Sidechaining is how you get bass and pads to duck out of the way every time the kick hits, freeing up low-end space and creating that classic pumping groove. The good news: how to sidechain in Ableton Live is built right into the stock Compressor, so you don’t need any extra plugins. This guide covers the standard compressor method plus an envelope-based alternative for total control.
Why sidechaining works
The kick drum and the bass usually share the same low-frequency range, so when both play together they compete for the same space and the low end turns muddy. Sidechaining solves this by momentarily turning the bass down at the exact instant the kick hits, then letting it climb back up. Your ear hears both elements clearly because they take turns rather than fighting over the same band. The same idea applies to pads, sustained chords and anything else that masks your kick or your vocal.
There are two broad ways to do it. You can let a compressor react dynamically to the kick, which is fast to set up and breathes with your performance, or you can shape the volume directly for a fixed, repeatable curve. Neither is “correct” — they suit different jobs, and many producers keep both in their toolkit.
Method 1: Compressor sidechain (the standard way)
Ableton’s Compressor has a dedicated sidechain section. Here’s the routing:
- Drop a Compressor onto the track you want to duck (for example, the bass track).
- Click the Sidechain toggle to expand the sidechain panel, then switch it on.
- In the Audio From dropdown, choose your kick track as the source.
- Set a low threshold so the kick triggers gain reduction, a fast attack, and a release around 100–200 ms so the bass recovers before the next hit.
- Watch the gain-reduction meter and adjust the ratio and threshold until you hear the bass duck cleanly on each kick.
If you don’t want the kick itself colouring the result, route a pre-FX tap of the kick or use a separate trigger track that you keep silent in the mix. Getting these levels sensible first is just good gain staging.
Method 2: Volume shaping for total control
When you want a precise, repeatable pump that isn’t dependent on a compressor reacting to a transient, shape the volume directly:
- Use a dedicated volume-shaping device (such as an LFO/envelope-style tool, including ones built in Max for Live) on the bass track and draw the ducking curve you want.
- Or automate the track’s volume manually in the arrangement so it dips on every kick — slower but completely predictable.

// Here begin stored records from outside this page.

{"formula": "Rb₃KZn₂Ge₂", "sg": "Pm, no. 6", "case": "point defect Sr_Rb (site 3 of 3), 1 in 12", "xc": "DFT-r2SCAN", "energy of substitution [eV]": 0.02}
{"formula": "β′-Mg₉Si₅", "case": "point defect Zn_Mg (4-fold site), 1 in 18", "xc": "DFT (LDA)", "DOS near EF (about ±0.4 eV) [states/eV per atom]": 0.131}
{"formula": "Tl2CdGeS4", "sg": "I-42m", "case": "(100) surface, 11.5 Å film", "xc": "DFT-HSE06", "average nearest-neighbor distance [angstrom]": 2.509, "distance between the top and bottom atomic planes of the slab [angstrom]": 10.20, "separation of the closest pair of atoms [angstrom]": 2.211}
{"formula": "Sc4AuGa3", "sg": "P4/mmm", "case": "Li substituting for Au, 1 in 4", "xc": "DFT-PBEsol", "DOS near EF (about ±0.4 eV) [states/eV per atom]": 0.636}
{"formula": "Cr₃Mn₄", "sg": "I4/mmm, no. 139", "xc": "DFT-r2SCAN", "average volume per atom [Å³ per atom]": 10.9}
{"formula": "Ca₃Al₂Ge₄", "sg": "C2/m, no. 12", "case": "(110) surface, 7.7 Å film", "xc": "DFT-PBEsol", "workfunction [eV]": 3.36}
{"formula": "Y8ZnAl2", "sg": "C2/m", "xc": "DFT-r2SCAN", "a-axis lattice constant [angstrom]": 18.50, "b-axis length [angstrom]": 5.091, "c lattice constant [angstrom]": 6.737, "crystal density [g/cc]": 4.493, "average nearest-neighbor distance [angstrom]": 3.046, "lattice angle β of the conventional cell [°]": 104.6}
{"formula": "MgTiAuAg", "sg": "F4̄3m, no. 216", "xc": "EAM (force field)", "shear modulus (VRH average) [GPa]": 22.46, "Hill-averaged Young's modulus [GPa]": 63.22, "elastic stiffness constant C11 [GPa]": 119.2, "elastic stiffness constant C12 [GPa]": 110.5, "elastic stiffness constant C44 [GPa]": 55.91, "Voigt-Reuss-Hill Poisson ratio ν_VRH": 0.407}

This approach gives you a consistent shape every bar, which many producers prefer for tight electronic music. If you’re new to drawing parameter changes, our cross-DAW guide on sends and returns shares the same routing mindset you’ll use here.
Sidechaining effects, not just instruments
You can sidechain a reverb or delay return so its tail ducks when the dry signal plays, keeping vocals or leads clear. Put a Compressor on the return track and set the dry signal as its sidechain source. Our guide to using reverb and delay explains when this trick helps.
Dialling in the settings
The four controls that shape the feel of the pump are threshold, ratio, attack and release, and it helps to know what each one is doing rather than guessing.
- Threshold sets how much the kick has to push before ducking begins. Lower it until the gain-reduction meter moves on every hit, then back off slightly if the effect feels too aggressive.
- Ratio controls how hard the bass is pulled down once it crosses the threshold. A gentle ratio gives a subtle dip; a steep ratio gives the obvious “pumping” sound used in a lot of dance music.
- Attack decides how quickly the duck happens. A fast attack carves space instantly so the kick punches through; a slightly slower attack lets the very front of the kick and bass overlap, which can sound fuller.
- Release sets how fast the bass returns. This is the control you tune to your tempo so the level recovers smoothly just before the next beat.
Work with one element soloed against the kick at first, then unmute the rest of the arrangement and check the move still makes sense in context.
Common mistakes to avoid
- Over-ducking. If the bass disappears completely it leaves an audible hole. Aim for movement, not a total drop, unless heavy pumping is the deliberate effect.
- A release that’s too long. If the bass hasn’t recovered before the next kick, it never reaches full level and the groove sounds weak and lifeless.
- Using a weak trigger. A soft or buried kick won’t drive the sidechain reliably. A punchy transient triggers far more consistently, even if that kick is muted in the final mix.
- Sidechaining everything by habit. Reach for it when two parts genuinely mask each other, not as an automatic step on every track. EQ or arrangement changes often solve the clash with less side effect.
Tips for a clean pump
- Use a punchy kick with a clear transient as the trigger, even if it’s muted in the final mix.
- A few dB of ducking is usually plenty unless heavy pumping is the goal.
- Match the release to your tempo so the ducked element fully recovers before the next kick.
- Keep the bigger mix in view — sidechaining is one move within the whole mix.
Related guides
Coming from another DAW? Compare with how to sidechain in FL Studio, and for the principles behind the dynamics see EQ and compression fundamentals. More tutorials are in the mixing and mastering hub.
Frequently asked questions
Do I need an extra plugin to sidechain in Ableton Live?
No. The stock Compressor includes a sidechain section with an Audio From source selector, so you can sidechain using only built-in devices. Third-party tools and Max for Live devices are optional alternatives.
How do I sidechain without the kick being heard?
Use a separate trigger track containing the kick pattern and keep its output silent in the mix, then select it as the Compressor’s sidechain source. The bass still ducks on each hit while the trigger itself isn’t audible.
What release time should I use when sidechaining in Ableton?
Start around 100–200 ms and adjust to the tempo. The ducked element should return to full level just before the next kick hits — shorter releases give a tighter pump, longer ones a slower swell.
Should I sidechain with the compressor or with volume shaping?
Use the compressor when you want a quick, musical duck that responds to your performance, and volume shaping when you need an identical, predictable curve every bar. Both are valid — the compressor is faster to set up, while volume shaping gives you exact control over the shape.